◆ Assignment
In how many lines of the entries below does "states" appear? Give only the number.

◆ Excerpted data
%%

Simulation summary

According to MACE-MPA-0 (machine-learned potential), Si3Ge3N8 (space group Pm, monoclinic) has an average volume per atom of 11.6 Å³/atom.
According to DFT (PBEsol), cubic SrTiO3 (space group Pm-3m) (at 1.5 GPa) has an average volume per atom of 11.7 Å³/atom. Experimentally, SrTiO3 (Pm-3m) at ambient pressure has a volume of 11.91 Å³/atom (diffraction).
At the r2SCAN+SOC level, ScRuGa2 (space group Fm-3m) shows an average volume per atom of 15.3 Å³/atom.
According to GFN1-xTB (tight binding), CuPt-ordered InGaP2 (space group R3m) has an average volume per atom of 24.1 Å³/atom.
According to DFT (PBEsol), GaAl3P4 (space group Cm, monoclinic) has an average volume per atom of 20.4 Å³/atom.
At the r2SCAN meta-GGA level, InBPAs (space group Pmm2, orthorhombic) shows an average volume per atom of 19.0 Å³/atom.
According to PBE+D3(BJ), gamma-InSe (space group R3m) has an average volume per atom of 29.3 Å³/atom.
According to DFT (PBE), InP3O9 (space group Cc, monoclinic) (-1.5% biaxial strain parallel to (001)) has an average volume per atom of 13.6 Å³/atom. Experimentally, unstrained InP3O9 (Cc) has a volume of 13.12 Å³/atom (diffraction).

gaseous Ta(tBu)Cl4⁻, doublet, anion of: (tert-butyl)tetrachlorotantalum by ωB97X-D3(BJ) => largest Cl-Ta-Cl angle 171 degrees
gaseous TaCl5(C2H4)⁻, doublet, anion of: pentachloro(ethylene)tantalum by ωB97X-D3(BJ) => largest Cl-Ta-Cl angle 174 degrees
gaseous TaCl4Br, name: bromotetrachlorotantalum by ωB97X-D3(BJ) => largest Cl-Ta-Cl angle 180 degrees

With r2SCAN+rVV10, we obtain for a surface Hf atom (bonded to 6 O, and to S of the adsorbate; 1.6 Å below the adsorbate-free surface's top heavy atom) beside intact adsorbed thiophene on hydroxylated monoclinic HfO2(-111), with 2.3 terminal OH and 2.3 bridging OH per nm² (coverage 0.76 per nm²) a distance from Hf to its nearest bonded O neighbour of 2.03 angstrom, a largest bonded Hf–O distance of 2.22 angstrom and a hafnium–sulfur bond distance to the adsorbate of 2.92 angstrom.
With DFT-r2SCAN, we obtain for Sr2ZnSnO5 [Cmc21] a theoretical energy band gap of 2.36 eV. Calculations on β-BaHf(PO4)2 with DFT-r2SCAN yield a theoretical energy band gap of 5.11 eV. With DFT-r2SCAN, we obtain for monoclinic AgGeTeO6 [C2/c, #15] a theoretical energy band gap of 0.71 eV. With DFT-r2SCAN, we obtain for tetragonal tantalum oxyphosphate [P4/n, #85] a theoretical energy band gap of 4.42 eV. Calculations on tetragonal FeNbMoO6 [P42nm, #102] with r2SCAN+U yield a theoretical energy band gap of 0.94 eV. With r2SCAN+rVV10, we obtain for SnSbBS4 [P21] a theoretical energy band gap of 1.80 eV. Calculations on tetragonal InMo4O6 [P4/mbm, #127] with DFT-r2SCAN yield a theoretical energy band gap of 0.00 eV.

DFT results

Ta2GaC MAX phase [P63/mmc], Bi substituting for Ta, 1 in 16
functional: PBEsol
density of states within about 0.4 eV of the Fermi level: 0.361 states/eV per atom

In2GeSTe2 [Fmm2]
functional: PBEsol
density of states within about 0.4 eV of the Fermi level: 0.385 states/eV per atom

Pd5Al2 [C2/c]
functional: AM05
density of states within about 0.4 eV of the Fermi level: 0.392 states/eV per atom

(010)-oriented triclinic Cd1 Cs1 Li1 O2 surface [P-1, no. 2], 5.6 Å film
functional: HSEsol
electron affinity: 1.8 eV

(100)-oriented monoclinic O3 Sr1 Tc1 surface [C2/m, no. 12], 12.2 Å film
functional: HISS
electron affinity: 2.5 eV

(101)-oriented tetragonal Al1 Mo2 Ti3 surface [P4/mmm, no. 123], 12.1 Å film
functional: r2SCAN
density of states within about 0.2 eV of the Fermi level: 1.009 states/eV per atom

tetragonal Cr3 V1 [P4/mmm, no. 123]
functional: HISS
density of states within about 0.4 eV of the Fermi level: 0.422 states/eV per atom

tetragonal Cd2 La2 O2 P1 Sb1 [P4mm, no. 99], N$_{\mathrm{O}}$ defect, 1 in 8
functional: r2SCAN
lattice constant a: 4.258 Å
lattice constant c: 9.639 Å
mean distance from the doped site to its 4 nearest neighbours: 2.361 Å
change in volume per atom: 1.526 %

Simulation summary

When MoO2I2* dissociation to MoOI2* + O* at the (111) surface of molybdenum is calculated with rev-vdW-DF2 (remark: this method missed its lab check; it probably has a faster way to split), the energy of the transition state relative to the gas-phase reactant is -6.67 eV.

When the reaction N2H4* → 2 NH2* on Ru(0001) precovered with 1.3 (Cp) per nm² (1.59 nm² cell) is calculated with optB88-vdW//rev-vdW-DF2 (remark: the same calculation in rev-vdW-DF2 missed its lab check on clean surfaces' barriers; any barrier to entering the layer is left out), the energy of the transition state relative to the gas-phase reactant is -1.13 eV.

{"formula": "Ti₃NiIr₂In₂Al", "sg": "#38", "xc": "DFT (r2SCAN)", "remark": "metallic, and in good metals electrons carry most of the heat", "B/G ratio": 2.04, "P-wave velocity V_P [km s⁻¹]": 5.30, "transverse speed of sound [km s⁻¹]": 2.88, "v_m [km s⁻¹]": 3.22, "Debye temperature θ_D [K]": 381, "theoretical minimum κ_L [W m⁻¹ K⁻¹]": 0.97}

%%

◆ Task result
5